“It’s 30 Córdobas”
That’s like… 1 dollar and some cents. A cup of coffee in the US can take you on a 2 hour trip through three climate zones up to the highest point of Miraflor, a natural reserve in the mountains of northern Nicaragua. After several days of heated hikes and beaches under spotless skies, the cold cloud forest is (ironically) heart warming.
Marvin takes me for a gringo and offers me his window seat. He’s even more enthusiastic after learning that I hail from the blessed lands of Chávez. I take his offer with gratitude until we start moving – the burning feeling in my arm reminds me of the beach and I realize that he wasn’t just being kind. Still, his joyful stories are well worth the heat.
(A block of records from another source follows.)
Estimated by a model fitted to DFT

Formula; Space group; Case; Method; Remark; Result
wurtzite GaN; -; nearest-neighbor pair of a K_i interstitial and a Fe interstitial; surrogate HSE06; -; binding energy for E_F pinned at mid-gap -0.27 eV
Y3Al5O12; Ia-3d; diffusing Co interstitials [+1], garnet; ML-HSE06; -; migration energy 0.64 eV
wurtzite BeO; -; single S atom replacing O with a vacant Be site as its nearest neighbour; ML-predicted HSE06; shallow levels aren't counted; transition level above valence band (-1/-2) 3.91 eV
Si2N2O; Cmc21; H interstitial beside Zr in place of one Si atom; ML-estimated HSE06; -; pair binding energy at total charge -1 0.97 eV
zircon, ZrSiO4; -; Sn occupying one Si site immediately neighbouring an empty Zr lattice site; ML-predicted HSE06; -; stabilization energy of the pair in Sn_Si(0) + v_Zr(+1) → Sn_Si–v_Zr(+1) 1.11 eV
α-Al2O3; -; Ta_Al-Cr_i complex; ML-HSE06; -; binding energy (positive if they attract) (Ta_Al(+1) + Cr_i(0) → Ta_Al–Cr_i(+1)) 1.47 eV
hexagonal La2O3; -; nearest-neighbour configuration of Li on the La sublattice and one Cr atom in an interstitial position; surrogate HSE06; -; binding energy (attraction positive) for Li_La(-2) + Cr_i(0) → Li_La–Cr_i(-2) 0.7 eV
Co; P63/mmc; P migration by the vacancy mechanism, hcp, on Co's site, paired with a vacancy of Co; surrogate r2SCAN; -; migration energy 0.88 eV
4H-SiC; -; 1NN complex of the Sc-on-C substitution with the Ga-on-Si substitution; ML-estimated HSE06; shallow levels aren't counted; ε(+2/+1) − E_V 0.12 eV
zinc-blende GaSb; F-43m; Hf on the Ga sublattice as a nearest neighbour of one Al atom in place of a host Ga atom; ML-estimated HSE06; -; Fermi-level-dependent binding energy at the valence band's top 0.01 eV
monoclinic HfO2; -; first-neighbour pair formed by the Ni_i defect and Si at a site normally held by Hf; ML-HSE06; -; equilibrium binding energy at mid-gap 1.27 eV
ZrO2; P42/nmc; interstitial In diffusion, tetragonal, charge +1; ML-estimated HSE06; -; diffusion barrier 1.25 eV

Calculated results with some random noise added

With approximate HSE06, we obtain for Ti on Hf's site next to Y on Hf's site in monoclinic HfO2 [P21/c] a binding energy (positive if they attract) (Ti_Hf(-2) + Y_Hf(-1) → Ti_Hf–Y_Hf(-3)) of -0.58 eV.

An hour later, I’m left with an empty seat to my right and an invitation to stay at his farm on my way down. I take both.
“You would’ve gotten lost, right?”
Darling (that’s her name) storms through cedar trees and neighbor’s fences until we get to her mom’s house. She’s one of Angela’s 10 kids – four of them live here and the rest are scattered all over the country. Her husband is in Managua and won’t come back until the end of the week.
I’m spending a couple nights at her house as a guest. Hosting cheles (Nica slang for foreigners) like me is one of the pillars of Miraflor’s rural economy, the other one being coffee. They charge about $20 for a full day, which includes a private room, 3 meals and insane amounts of brewed beans. You can find several co-ops in the nearby town of Estelí that can arrange this for little or no charge.
I spend the next two days hiking around the cloud forest. OMG THIS PLACE IS GORGEOUS I CAN’T DEAL WITH IT. My walks are suddenly and often interrupted by bursts of intense rain and cows that stare at me like I owe them money. Days start early here – most men work at a potato farm an hour away and have to be there by 6 30 am. Angela stays home cooking while her youngest son pretends to know the grounds to show me around and we both get lost in result. At night, water pours down non-stop and coffee follows a similar pattern.
The after dinner ritual is to sit in the porch and talk. The stress of NY seems as distant as the hills I saw earlier, but not everyone here is as relaxed as me. At night, there’s also stories of the war.
I planned to end this post on a happy note, with joyful tales of Marvin, dancing horses and the gringos that un-invited me to a coffee tasting. The hills of Miraflor stand as fierce competitors in the race to most beautiful places ever seen by me. But as a sat in a gorgeous square of Granada to write, surrounded by kids playing and pastries known as “the oven things”, the guy sitting to my right suddenly broke in tears. Today, his brother would have been one year older. He died at the house behind us fighting for the revolución.
War is a stupid thing. Dead brothers will linger forever in Julio’s square strolls. Lost kids darken Angela’s nights every day. Missing neighbors make Marvin’s coffee bitter even if he smiles about it. All for someone else’s interests, somebody else’s stupid needs.
It’s not worth it. No ideal is worth 10 years of Nicaraguans killing Nicaraguans. No creed justifies 17 dead in Paris. I don’t care what you believe in, killing others over it is not the answer.